A retired attorney and former lobbyist for the Mothers Against Drunk Driving, Kline was appointed to the Senate in 1997 to replace Dwight Pelz, who had been appointed to the Metropolitan King County Council (Pelz is now chairman of the state Democratic Party).

Since then, he has cultivated a reputation as a sharp-toothed fighter, sparring at times with everybody from anti-tax professional initiative promoter Tim Eyman to Gov. Gary Locke.

Kline is perhaps most famous for a 2007 confrontation with Eyman in which he said, “Answer the question, Tim. Where is the fat in the budget? You won’t answer the question, and the reason you won’t is that you’re a chicken. You’re a chicken. You are a coward.”

But he said he is most proud of a battle with Locke and then-Attorney General Chris Gregoire shortly after the Sept. 11, 2001, terrorist attacks.

At the time, Kline said, both Locke and Gregoire, and state House leaders, were pushing to create a new crime of “terrorism” that Kline found too broad, and to expand the authority of police to wiretap citizens.

After an intense, hourlong negotiation, Kline said he agreed to support a scaled-back version of the first bill in return for the other side dropping the second.

Then, Kline said, the House passed both of Locke’s bills anyway.

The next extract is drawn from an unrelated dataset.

Relaxed structures: AuSe

The crystal structure of AuSe was changed from C2/m (form 1) to C2/m (form 2), P63/mmc, rocksalt or wurtzite. The composition was held, and the atoms and the lattice relaxed within each structure's symmetry.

“They thought I was bluffing,” Kline said. “So we killed both of them. That’s what we did. We just killed them. We brought them up and voted them down, because the fact is, both of those bills would have done irreparable harm to the state.”

In recent years, Kline has successfully worked to strengthen drunken-driving laws and shorten prison time for nonviolent criminal offenders. He has also been among the Legislature’s biggest champions for more restrictions on gun ownership, although he acknowledged he has had “zero success” with that.

Asked to describe his style, Kline said “straightforward.”

Then he added, “yes, it’s true, I do not have a facility for keeping my mouth shut.”

Kline’s district, the 37th, is a solidly Democratic area that is currently represented by state Reps. Sharon Tomiko Santos and Eric Pettigrew.